It was not just ideology that united the proposal’s legislative backers in Florida. The amendment's 42 co-sponsors, all Republicans, were almost all recipients of out-sized campaign contributions from major health care interests, a total of about $765,000 in 2008 alone. Around the 2008 election, moreover, the groups that provided health care contributed about $102 million to state political campaigns across the U.S., surpassing the $89 million the same donors spent at the federal level.
The conflict of interest for the 42 co-sponsors in the Florida legislature opened them and their health-insurance backers to attack by those who wanted the federal government to be involved in health-insurance. Indeed, those federalists argued that the magnitude of the health-care industry’s contributions demonstrated the dangers of leaving such a question up to individual states, where campaign finance and ethics rules varied at the time from strict to negligible. The industry had enormous power at the state level, those federalists contended, and very few states had state-level consumer groups that were able to lobby effectively against the industry-legislator nexus.
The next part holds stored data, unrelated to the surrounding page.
r2SCAN+U+rVV10 predicts that CrF₅(010) surface (Pbcm) (a half layer of F termination above F) has a Δz of surface F (positive away from the slab center) of -0.22 Å.

r2SCAN+U predicts that V₂FeO₄(101) surface (I4₁/a) (a half layer of V termination above Fe) has a Δz of surface V (positive away from the slab center) of -0.04 Å.

r2SCAN+rVV10 predicts that the (011) surface of CoBi3 (P21/c) (ending in Bi over Bi and Bi) has a Δz of surface Bi (positive away from the slab center) of -0.02 Å.

r2SCAN meta-GGA predicts that the (102) surface of SrPO3F (P21/c) (ending in F (out of SrPO2F) over SrPO2 (out of SrPO2F) and O) has a Δz of surface F (positive away from the slab center) of -0.10 Å.

r2SCAN meta-GGA gives Ta₂Zn₃O₈(001) surface (C2/c) (a half layer of Zn termination above 2 O) a Δz of surface Zn (positive away from the slab center) of -0.57 Å.

r2SCAN meta-GGA gives PtCo₄(121) surface (I4/m) (PtCo4 termination above PtCo4) a Δz of surface Co (positive away from the slab center) of -0.09 Å and a Δz of surface Pt (positive away from the slab center) of 0.06 Å.

r2SCAN meta-GGA predicts that Ag₅Cu(103) surface (P4/mmm) (Ag5Cu termination above Ag5Cu) has a Δz of surface Ag (positive away from the slab center) of 0.00 Å and a Δz of surface Cu (positive away from the slab center) of -0.19 Å.

r2SCAN meta-GGA gives CaGe(001) surface (Cmcm) (a half layer of CaGe termination above CaGe) a Δz of surface Ca (positive away from the slab center) of 0.00 Å and a Δz of surface Ge (positive away from the slab center) of -0.01 Å.

r2SCAN+rVV10 predicts that the (01-4) surface of NbSbF10 (P-1) (ending in 4 F (out of 7 F) over 3 F (out of 7 F) and Nb2Sb2F6) has a Δz of surface F (positive away from the slab center) of 0.00 Å.

r2SCAN+rVV10 gives C₂H₃ClCuN(001) surface (Pnma) (2 H termination above C) a Δz of surface H (positive away from the slab center) of -0.01 Å.

r2SCAN meta-GGA predicts that LiHF₂(112̄0) surface (R3̄m) (LiHF₂ termination above LiHF₂) has a Δz of surface Li (positive away from the slab center) of -0.22 Å, a Δz of surface H (positive away from the slab center) of 0.01 Å and a Δz of surface F (positive away from the slab center) of -0.01 Å.

r2SCAN meta-GGA predicts that α′-CoFe(110) surface (CoFe termination above CoFe) has a Δz of surface Fe (positive away from the slab center) of 0.00 Å and a Δz of surface Co (positive away from the slab center) of -0.10 Å.

r2SCAN+U gives kagome-staircase V₂Ni₃O₈(110) surface (O termination above a half layer of O and NiVO) a Δz of surface O (positive away from the slab center) of 0.10 Å.

r2SCAN meta-GGA predicts that Co₂Sc₃Ge₃(010) surface (Cmcm) (2 Sc termination above 2 Ge) has a Δz of surface Sc (positive away from the slab center) of -0.17 Å.

r2SCAN meta-GGA gives MgCuBiS₃(100) surface (P2₁/m) (S termination above Mg) a Δz of surface S (positive away from the slab center) of 0.11 Å.

r2SCAN meta-GGA predicts that MoDyB₄(211) surface (Pbam) (MoDyB4 termination above MoDyB4) has a Δz of surface Dy (positive away from the slab center) of 0.00 Å.

r2SCAN+U predicts that HfMnO₃(101̄4) surface (R3̄) (O termination above 2 O) has a Δz of surface O (positive away from the slab center) of -0.07 Å.

r2SCAN meta-GGA predicts that Al₂NiGd(010) surface (Cmcm) (Gd termination above 2 Al) has a Δz of surface Gd (positive away from the slab center) of -0.18 Å.

r2SCAN+rVV10 gives Ruddlesden-Popper Zr₂Ba₃S₇(001) surface (I4/mmm) (S termination above Ba) a Δz of surface S (positive away from the slab center) of 0.01 Å.

r2SCAN+rVV10 predicts that the (10-10) surface of Sr3Se2S (P-3m1) (ending in Sr (out of SrSe) over Se (out of SrSe) and SrS) has a Δz of surface Sr (positive away from the slab center) of -0.52 Å.

r2SCAN meta-GGA predicts that the (101) surface of Tb5S7 (C2/m) (ending in S over S, S and Tb) has a Δz of surface S (positive away from the slab center) of -0.26 Å.

r2SCAN meta-GGA predicts that FeTaP(001) surface (Pnma) (Fe termination above P) has a Δz of surface Fe (positive away from the slab center) of -0.23 Å.

r2SCAN meta-GGA gives Rh₂TbB₂C(112) surface (I4/mmm) (B termination above TbRh₂C) a Δz of surface B (positive away from the slab center) of -0.38 Å.

r2SCAN meta-GGA gives RuLaBa₂O₆(001) surface (C2/m) (a half layer of La termination above O) a Δz of surface La (positive away from the slab center) of -0.21 Å.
DFT results

Sc4AgCu2Zn (space group R-3m), Pt substituting for Cu, 1 in 8 by BEEF-vdW (remark: doubtful: it includes the strain energy of another functional's geometry) => ΔE_sub -2.1 eV
hexagonal KLiS (potassium lithium sulfide) (space group P63/mmc, hexagonal), (11-20)-oriented surface, 10.4 Å thick layer by DFT-r2SCAN => ionisation energy 4.4 eV
tetragonal Nb5Se4 (niobium selenide) (space group I4/m, tetragonal), substitutional lanthanum on the niobium site (7-fold site), 1 out of 15 by DFT-HSE06 => DOS within ~0.4 eV of EF 0.394 states/eV per atom
triclinic SnLiRbBr5Cl (space group P1, triclinic) by DFT-HSE06 => volume 35 Å³/atom
hexagonal IrAl3 intermetallic (space group P63/mmc, hexagonal), substitutional lithium on the iridium site, doped with 5.56% lithium by HSEsol => DOS within ~0.4 eV of EF 0.168 states/eV per atom
orthorhombic LuNiAl2 intermetallic (space group Cmcm, orthorhombic), (110)-oriented surface, 11.1 Å thick layer by DFT-PBEsol => DOS within ~0.2 eV of EF 0.645 states/eV per atom
hexagonal LiO (space group P63/mmc) by DD-RSH-CAM => calculated largest gap near EF 7.453 eV, calculated ε(lowest unoccupied) − ε(highest occupied) 7.453 eV; vs measured: optical gap 3.0 eV (powder, 295 K, UV/Vis diffuse reflectance)
trigonal Sr3HfV2O9 (strontium hafnium vanadium oxide) (space group P-3m1, trigonal), neutral oxygen vacancy (next to 2 V), cell size N_atoms = 30 by DFT-r2SCAN => DOS within ~0.4 eV of EF 0.256 states/eV per atom, spin polarization near the Fermi level 99.58 %, net spin magnetization integrated over the cell 6 μ_B, maximum local spin moment 1.230 μ_B
tetragonal La2Rh4InSn3 intermetallic (space group P-4m2, tetragonal), neutral indium-on-tin antisite defect (4-fold site), cell size N_atoms = 30 by DFT-r2SCAN => mean outward displacement of first-shell atoms from the defect site 0.033 Å, maximum displacement of a host atom from its unrelaxed position 0.042 Å
tetragonal Y3Rh2Ag intermetallic (space group P4/mmm, tetragonal), (110)-oriented surface, 9.6 Å thick layer by DFT-r2SCAN => DOS within ~0.2 eV of EF 0.600 states/eV per atom
monoclinic Au3In2Sn intermetallic (space group P21/m, monoclinic) by DFT-HSE06 (remark: doubtful: it includes the strain energy of another functional's geometry) => formation enthalpy -0.1 eV/atom
cubic MnAu2Ga intermetallic (space group Fm-3m, cubic), (110)-oriented surface, 6.7 Å thick layer by WC => DOS within ~0.2 eV of EF 0.447 states/eV per atom, spin polarization near the Fermi level -18.38 %, maximum local spin moment 4.287 μ_B
trigonal cadmium diiodide (space group P-3m1, trigonal), atomically thin sheet, 2L by rVV10 => cleaving energy 0.3 J/m^2
tetragonal PdPtGe (palladium platinum germanide) (space group I-4m2, tetragonal), (100)-oriented surface, 6.0 Å thick layer by DFT-PBEsol (remark: doubtful: the k-mesh, or the interpolation on it, may be too coarse) => work function 4.8 eV
Rb2TeO4 (space group I4/mmm) by B3PW91 => calculated largest gap near EF 3.103 eV, calculated ε(lowest unoccupied) − ε(highest occupied) 3.103 eV
monoclinic YAgW2O8 (yttrium silver tungsten oxide) (space group C2/m, monoclinic), neutral oxygen vacancy (site 3 of 5), cell size N_atoms = 24 by DFT-r2SCAN => mean outward displacement of first-shell atoms from the defect site 0.308 Å, maximum displacement of a host atom from its unrelaxed position 1.668 Å
V5Cr4Zn (space group P4/mmm), (101) surface, 11.4 Å film by r2SCAN+rVV10 => DOS within ~0.2 eV of EF 0.945 states/eV per atom
orthorhombic HfNAt (space group Pmmn, orthorhombic), atomically thin sheet, 2L by HSE06+D3 => mean nearest-neighbor separation 2.421 Å, thickness between the outermost atoms 16.24 Å, average layer-to-layer distance 9.863 Å
tetragonal SrCaO2 (strontium calcium oxide) (space group I41/amd, tetragonal) by MACE-MPA-0 (machine-learned potential) => formation enthalpy -2.9 eV/atom
monoclinic VHf2NbC4 (vanadium hafnium niobium carbide) (space group C2/m, monoclinic), (010)-oriented surface, 7.9 Å thick layer by MACE-MPA-0 (machine-learned potential) => surface formation energy 2.7 J/m^2
orthorhombic MgLa2Zn3Al4 intermetallic (space group C222, orthorhombic), substitutional mercury on the aluminum site (site 1 of 3), 1 out of 12 by optB86b-vdW (remark: doubtful: it includes the strain energy of another functional's geometry) => ΔE_sub 0.3 eV
monoclinic Sn2HfS4Se2 (space group C2/m, monoclinic), atomically thin sheet, 3L by BEEF-vdW => calculated band-gap energy 0.5 eV
Mg2NF (space group I41/amd), (001) surface, 10.0 Å film by MS-B86bl => ionisation energy 3.9 eV
orthorhombic WRhPt3Ni intermetallic (space group Cmcm, orthorhombic), (010)-oriented surface, 14.0 Å thick layer by DFT-r2SCAN => work function 4.8 eV
Rb2TeN2 (space group C2/c), Si substituting for N, 1 in 12 by DFT (LDA) => net spin magnetization integrated over the cell 1 μ_B, maximum local spin moment 0.254 μ_B
Sr2VPO7 (space group Cm) by optB88-vdW => calculated largest gap near EF 3.335 eV, calculated ε(lowest unoccupied) − ε(highest occupied) 3.335 eV
tetragonal WRu3 intermetallic (space group I4/mmm, tetragonal), (100)-oriented surface, 9.5 Å thick layer by DFT-r2SCAN => mean nearest-neighbor separation 2.612 Å, height difference between the highest and lowest nuclei in the film 7.710 Å, separation of the closest pair of atoms 2.560 Å
CdBiS2Cl (space group C2/m) by PET-OMAD-S (machine-learned potential) => bulk modulus B 43 GPa
Zr2AgIn (space group P4/mmm) by PET-MAD-S 1.6 (machine-learned potential) (remark: without LO-TO splitting) => highest Γ-point phonon frequency 176 cm-1
CaZnAs (space group C2/m), (001) surface, 12.7 Å film by DFT-r2SCAN => mean nearest-neighbor separation 2.687 Å, height difference between the highest and lowest nuclei in the film 9.801 Å, separation of the closest pair of atoms 2.552 Å
trigonal MgZnS2 (magnesium zinc sulfide) (space group P3m1, trigonal) by DFT-PBEsol => static dielectric constant 8
orthorhombic MnCo3B2 (manganese cobalt boride) (space group Fmm2, orthorhombic) by MACE-MPA-0 (machine-learned potential) (remark: without LO-TO splitting) => highest Γ-point phonon frequency 509 cm-1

On the other hand, federalizing health-insurance law contributed to the consolidation-tendency of the "extended republic" at the expense of its member republics, or states. Indeed, the matter of the U.S. Government’s enumerated (i.e. limited) powers was not lost on the state legislators of several states who were opposed to a federal health-care law. “We are trying to prepare, and trying to send a message that there is no reason for those decisions to get made at the federal level,” said Representative Linda L. Upmeyer, a Republican who was leading efforts in Iowa's legislature to prevent the anticipated federalization by the federal president, Barak Obama.[1] Upmeyer and anti-federalists knew that without “opt-in” or “opt-out” provisions in the federal legislation, state constitutional amendments would be preempted even should Congress refuse to reform health insurance.
To be sure, states opting out of the eventual Affordable Care Act could have compromised the economies of scale assumed by the federal cost-saving measures. However, not even the cost-efficiency of proposed federal legislation should always overrule the contribution of the bill on the system of federalism. This focus had been a factor in the trend since the 1860's toward the consolidation of power at the federal level at the expense of the diversity-expressive power of the states. Too much "one size fits all" with not enough taking into account the differences between the member-states in an empire-level political union leads to an unbalanced system of federalism and thus eventual demise of the union itself. This point is lost when the focus is on particular pieces of legislation, and more specifically on their respective redeeming cost-efficiencies.
What if industry power over legislation is strongest at the state level? Would not another incremental movement towards political consolidation at the expense of federalism have the virtue of protecting democracy from the encroachment of plutocracy, the rule by wealth? Yet leading up to Obama's Affordable Care Act of 2010, the president dropped his public-option for health insurance when the lobbyist for the private health-insurance industry threatened to withdraw its support. Obama's political calculus was doubtless that the vote would be so close that he would need the industry's support--hence, as often is the case in American legislation--incrementalism is the rule and large packages like FDR's New Deal are the exception.
Therefore, even though the member-state legislatures are perhaps more easily dominated by big business, the federal head is also capable of being controlled or steered. Perhaps part of the solution to the problem of industry dominance over government lies in enabling the state governments to be able to check the federal government, and vice versa. In other words, the worst enemy of corporate corruption of public officials at either government may be balanced federalism.
1. David D. Kirkpatrick, “Health Lobby Takes Fight to the States,” The New York Times, December 28, 2009.